SQL Server 2008 R2 – Index SEEK Not Used Unless OPTION (RECOMPILE)

Summarizing some of the main points from our chat room discussion:

Generally speaking, SQL Server caches a single plan for each statement. That plan must be valid for all possible future parameter values.

It is not possible to cache a seek plan for your query, because that plan would not be valid if, for example, @productid is null.

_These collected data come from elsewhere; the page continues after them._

reaction IrO(cod)* → Ir(cod)* + O* on Ir(211), cod: 1,5-cyclooctadiene by r²SCAN+rVV10//rev-vdW-DF2 (remark: this method puts whole depositions too far uphill) -> reaction energy (each species adsorbed separately) -0.64 eV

| crystal | system | method | remark | ground-state IAO charge of O [e] |
|---|---|---|---|---|
| Si<sub>4</sub>O<sub>5</sub>N<sub>2</sub>-on-silicon system with (001) substrate orientation | O atom (bonded to 2 Si at 1.59 to 1.76 Å with an angle of 162°; 2.2 Å from the defect's centre; 2.5 Å into the amorphous Si4O5N2 from the interface) at interstitial H (charge -1; 4.2 Å into the amorphous Si4O5N2 from the interface) in a stack | HSE06 | one small model of the interface | -0.92 |
| orthorhombic Hf0.5Zr0.5O2(100) on amorphous SiO2 | O atom (bonded to 2 Si at 1.61 Å with an angle of 132°; 6.1 Å into the amorphous SiO2 from the interface) in a stack | HSE06 | one small model of the interface; the alloy is an ordered stand-in | -0.93 |
| HfO2/nitrided SiO2 on Si(001) | O atom (bonded to 2 Hf at 1.93 to 1.94 Å with an angle of 128°; 5.1 Å into the amorphous HfO2 from the SiO2/HfO2 interface nearest the channel's upper face) in a stack | HSE06 | one small model of the interface | -0.74 |
| a-HfO<sub>2</sub> on a-SiO<sub>2</sub> | O atom (bonded to 3 Hf at 2.05 to 2.08 Å; 4.7 Å into the amorphous HfO2 from the interface) in a stack | HSE06 | one small model of the interface | -0.74 |
| SiO2 on relaxed Si0.75Ge0.25(001) | O atom (bonded to 2 Si at 1.62 Å with an angle of 142°; 5.5 Å into the amorphous SiO2 from the interface) in a stack | HSE06 | one small model of the interface; the alloy is an ordered stand-in | -0.91 |
| structural model 2 of the SiO<sub>2</sub> film on Si<sub>3</sub>N<sub>4</sub> | O atom (bonded to 2 Si at 1.69 to 1.70 Å with an angle of 115°; 2.3 Å from the defect's centre; 2.1 Å into the amorphous Si3N4 from the interface) at a Si dangling bond (backed by three N) (charge 0; spin moment 1 μB; 2.3 Å into the amorphous Si3N4 from the interface) in a stack | HSE06 | one small model of the interface | -0.90 |
| atomistic model 3 of SiO<sub>2</sub> on the (001) surface of silicon | O atom (bonded to 1 H at 0.96 Å and 1 Si at 1.61 Å with an angle of 121°; 5.3 Å into the amorphous SiO2 from the interface) in a stack | HSE06 | one small model of the interface | -0.86 |
| amorphous HfO2 on amorphous InGa3Zn2O8 | O atom (bonded to 1 Ga at 1.86 Å, 1 Zn at 1.99 Å and 2 In at 2.32 to 2.37 Å; 3.1 Å from the defect's centre; 3.1 Å into the amorphous InGa3Zn2O8 from the interface) at C on O's site with added H (charge +3; 0.7 Å into the amorphous InGa3Zn2O8 from the interface) in a stack | HSE06 | one small model of the interface; includes a wider rearrangement of the stack; atoms move off their sites; a lower structure may be missing | -0.91 |
| a-Al<sub>2</sub>O<sub>3</sub>/β-Ga<sub>2</sub>O<sub>3</sub>(-201) | O atom (bonded to 3 Al at 1.74 to 1.90 Å; 2.6 Å from the defect's centre; 4.7 Å into the amorphous Al2O3 from the interface) at an O vacancy (charge +2; 5.4 Å into the amorphous Al2O3 from the interface) in a stack | HSE06 | one small model of the interface; the glass has partly ordered; includes a wider rearrangement of the stack; atoms move off their sites | -0.91 |
| Al<sub>2</sub>O<sub>3</sub> on arsenic-terminated (001) In<sub>0.5</sub>Ga<sub>0.5</sub>As | O atom (bonded to 3 Al at 1.79 to 1.85 Å; 4.1 Å into the amorphous Al2O3 from the interface) in a stack | HSE06 | one small model of the interface; the alloy is an ordered stand-in | -0.91 |
| amorphous Al2O3 on amorphous InGaZnO4 | O atom (bonded to 1 Si at 1.63 Å, 1 Al at 2.03 Å and 1 Ga at 2.03 Å; bonded to the added Si; 0.9 Å into the amorphous InGaZnO4 from the interface) at Si on Ga's site with added H (charge +2; 2.2 Å into the amorphous InGaZnO4 from the interface) in a stack | HSE06 | one small model of the interface; includes a wider rearrangement of the stack | -0.86 |
| 1L MoS<sub>2</sub> covered by amorphous HfO<sub>2</sub> | O atom (bonded to 3 Hf at 1.96 to 2.19 Å; 2.3 Å from the defect's centre; 1.7 Å into the amorphous HfO2 from the interface) at an O vacancy (charge +2; 2.1 Å into the amorphous HfO2 from the interface) in a stack | HSE06 on HSE06+D3(BJ) geometries | one small model of the interface | -0.76 |
| amorphous Al<sub>2</sub>O<sub>3</sub> layer on a bixbyite-structured In<sub>2</sub>O<sub>3</sub>(001) substrate | O atom (bonded to 4 In at 2.11 to 2.26 Å; 2.4 Å into the bixbyite In2O3 from the interface) in a stack | HSE06 | one small model of the interface | -0.82 |
| Al<sub>2</sub>O<sub>3</sub> on indium-terminated (001) InP | O atom (bonded to 4 Al at 1.77 to 2.28 Å; 4.8 Å into the amorphous Al2O3 from the interface) in a stack | HSE06 | one small model of the interface | -0.89 |
| orthorhombic-phase (100) Hf<sub>0.5</sub>Zr<sub>0.5</sub>O<sub>2</sub> on top of a-Al<sub>2</sub>O<sub>3</sub> | O atom (bonded to 2 Zr at 2.04 to 2.18 Å and 1 Hf at 2.12 Å; 5.8 Å into the orthorhombic Hf0.5Zr0.5O2 from the interface) in a stack | HSE06 | one small model of the interface; the alloy is an ordered stand-in | -0.80 |
| amorphous Al2O3 on amorphous In3GaZn2O8 | O atom (bonded to 1 Zn at 1.95 Å and 2 In at 2.02 to 2.08 Å; 1.0 Å into the amorphous In3GaZn2O8 from the interface) in a stack | HSE06 | one small model of the interface | -0.98 |
| a-HfO<sub>2</sub> on a-In<sub>3</sub>GaZn<sub>2</sub>O<sub>8</sub> | O atom (bonded to 1 H at 0.99 Å, 1 Ga at 2.08 Å, 1 In at 2.27 Å and 1 Hf at 2.33 Å; bonded to the added H; 2.0 Å into the amorphous In3GaZn2O8 from the interface) at N on O's site with added H (charge +3; spin moment 1 μB; 1.8 Å into the amorphous In3GaZn2O8 from the interface) in a stack | HSE06 | one small model of the interface; includes a wider rearrangement of the stack; atoms move off their sites; a lower structure may be missing | -0.74 |
| orthorhombic-phase (100) HfO<sub>2</sub> on top of a-Al<sub>2</sub>O<sub>3</sub> | O atom (bonded to 2 Al at 1.67 to 1.68 Å with an angle of 159°; 2.4 Å into the amorphous Al2O3 from the interface) in a stack | HSE06 | one small model of the interface | -0.95 |
| HfO<sub>2</sub>-on-silicon system with (001) substrate orientation | O atom (bonded to 3 Hf at 2.01 to 2.13 Å; 0.1 Å from the defect's centre; 4.3 Å into the amorphous HfO2 from the interface) at an O vacancy (charge +2; 4.2 Å into the amorphous HfO2 from the interface) in a stack | HSE06 | one small model of the interface; includes a wider rearrangement of the stack; atoms move off their sites; the defect has rebonded away from its first site; not converged with the cell's size | -0.78 |
| Al<sub>2</sub>O<sub>3</sub> on gallium-terminated (001) GaAs | O atom (bonded to 3 Al at 1.75 to 1.87 Å; 1.9 Å into the amorphous Al2O3 from the interface) in a stack | HSE06 | one small model of the interface | -0.90 |
| a-Al<sub>2</sub>O<sub>3</sub> on a-SiO<sub>2</sub> | O atom (bonded to 2 Si at 1.67 to 1.81 Å and 1 Al at 1.89 Å; 4.6 Å from the defect's centre; 0.5 Å into the amorphous Al2O3 from the interface) at an O vacancy (charge +2; 1.7 Å into the amorphous SiO2 from the interface) in a stack | HSE06 | one small model of the interface; atoms move off their sites; not converged with the cell's size | -0.85 |
| model 2 of the polar SiO<sub>2</sub>/4H-SiC interfaces | O atom (bonded to 2 Si at 1.61 to 1.62 Å with an angle of 137°; 5.6 Å into the amorphous SiO2 from the interface at the C face (000-1) of 4H-SiC) in a stack | HSE06 | one small model of the interface | -0.93 |
| a-SiO<sub>2</sub>/β-Ga<sub>2</sub>O<sub>3</sub>(010) | O atom (bonded to 2 Si at 1.60 Å with an angle of 128°; 6.1 Å into the amorphous SiO2 from the interface) in a stack | HSE06 | one small model of the interface | -0.91 |
| Al2O3 on 4H-SiC(0001) | O atom (bonded to 4 Al at 1.89 to 2.02 Å; 2.8 Å into the amorphous Al2O3 from the interface at the Si face (0001) of 4H-SiC) in a stack | HSE06 | one small model of the interface | -0.85 |
| 1L MoS<sub>2</sub> covered by amorphous SiO<sub>2</sub> | O atom (bonded to 2 Si at 1.62 to 1.63 Å with an angle of 133°; 7.9 Å into the amorphous SiO2 from the interface) in a stack | HSE06 on HSE06+D3(BJ) geometries | one small model of the interface | -0.92 |
| Al2O3 on GaN(0001) | O atom (bonded to 3 Al at 1.76 to 1.87 Å; 1.9 Å from the defect's centre; 3.9 Å into the amorphous Al2O3 from the interface at the Ga face (0001) of GaN) at an O vacancy (charge 0; 2.7 Å into the amorphous Al2O3 from the interface at the Ga face (0001) of GaN) in a stack | HSE06 | one small model of the interface; the glass has partly ordered | -0.90 |
| atomistic model 2 of the all-amorphous SiO<sub>2</sub>-on-InGaZnO<sub>4</sub> stack | O atom (bonded to 1 Si at 1.61 Å and 2 In at 2.17 to 2.22 Å; 0.5 Å into the amorphous InGaZnO4 from the interface) in a stack | HSE06 | one small model of the interface | -0.89 |
| a-ZrO<sub>2</sub> on a-Al<sub>2</sub>O<sub>3</sub> | O atom (bonded to 4 Al at 1.80 to 2.04 Å; 4.4 Å from the defect's centre; 4.1 Å into the amorphous Al2O3 from the interface) at an O vacancy (charge +2; 3.1 Å into the amorphous Al2O3 from the interface) in a stack | HSE06 | one small model of the interface; includes a wider rearrangement of the stack; atoms move off their sites; the defect has rebonded away from its first site | -0.87 |
| a-Al<sub>2</sub>O<sub>3</sub> on a-InGaZn<sub>4</sub>O<sub>7</sub> | O atom (bonded to 4 Zn at 1.94 to 2.03 Å; 1.8 Å into the amorphous InGaZn4O7 from the interface) in a stack | HSE06 | one small model of the interface | -1.36 |
| HfO<sub>2</sub>/SiO<sub>2</sub> gate stack on Si<sub>0.75</sub>Ge<sub>0.25</sub>(001) biaxially strained to Si | O atom (bonded to 4 Hf at 2.10 to 2.24 Å; 4.9 Å into the amorphous HfO2 from the SiO2/HfO2 interface nearest the channel's upper face) in a stack | HSE06 | one small model of the interface; the alloy is an ordered stand-in | -0.78 |
| a-HfO<sub>2</sub> on a-In<sub>2</sub>O<sub>3</sub> | O atom (bonded to 1 H at 0.97 Å and 2 In at 2.17 to 2.18 Å; bonded to the added H; 5.6 Å into the amorphous In2O3 from the interface) at an O vacancy with added 2 H (charge +4; 2.1 Å into the amorphous In2O3 from the interface) in a stack | HSE06 | one small model of the interface; the passivant doesn't stay bonded at the defect | -0.72 |
| a-Al<sub>2</sub>O<sub>3</sub> on a-InGa<sub>3</sub>Zn<sub>2</sub>O<sub>8</sub> | O atom (bonded to 2 Ga at 1.88 to 1.89 Å and 1 In at 2.07 Å; 1.1 Å into the amorphous InGa3Zn2O8 from the interface) in a stack | HSE06 | one small model of the interface | -0.81 |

In some future release, SQL Server might support a single plan that dynamically chooses between a scan and a seek, depending on runtime parameter values, but that is not something we have today.

General problem class

Your query is an example of a pattern variously referred to as a "catch all" or "dynamic search" query. There are various solutions, each with their own advantages and disadvantages. In modern versions of SQL Server (2008+), the main options are:

IF blocks
OPTION (RECOMPILE)
Dynamic SQL using sp_executesql

The most comprehensive work on the topic is probably by Erland Sommarskog, which is included in the references at the end of this answer. There is no getting away from the complexities involved, so it is necessary to invest some time in trying each option out to understand the trade-offs in each case.

`IF` blocks

To illustrate an IF block solution for the specific case in the question:

IF @productid IS NOT NULL AND @priceid IS NOT NULL
BEGIN
    SELECT 
        T.productID,
        T.priceID
    FROM dbo.Transactions AS T
    WHERE
        T.productID = @productid
        AND T.priceID = @priceid;
END;
ELSE IF @productid IS NOT NULL
BEGIN
    SELECT 
        T.productID,
        T.priceID
    FROM dbo.Transactions AS T
    WHERE
        T.productID = @productid;
END;
ELSE IF @priceid IS NOT NULL
BEGIN
    SELECT 
        T.productID,
        T.priceID
    FROM dbo.Transactions AS T
    WHERE
        T.priceID = @priceid;
END;
ELSE
BEGIN
    SELECT 
        T.productID,
        T.priceID
    FROM dbo.Transactions AS T;
END;

This contains a separate statement for the four possible null-or-not-null cases for each of the two parameters (or local variables), so there are four plans.

There is a potential problem there with parameter sniffing, which might require an OPTIMIZE FOR hint on each query. Please see the references section to explore these types of subtleties.

Recompile

As noted above an in the question, you could also add an OPTION (RECOMPILE) hint to get a fresh plan (seek or scan) on each invocation. Given the relatively slow frequency of calls in your case (once every ten seconds on average, with a sub-millisecond compilation time) it seems likely this option will be suitable for you:

SELECT
    T.productID,
    T.priceID
FROM dbo.Transactions AS T
WHERE
    (T.productID = @productid OR @productid IS NULL)
    AND (T.priceID = @priceid OR @priceid IS NULL)
OPTION (RECOMPILE);

It is also possible to combine features from the above options in creative ways, to make the most of the advantages of each method, while minimizing the downsides. There really is no shortcut to understanding this stuff in detail, then making an informed choice backed by realistic testing.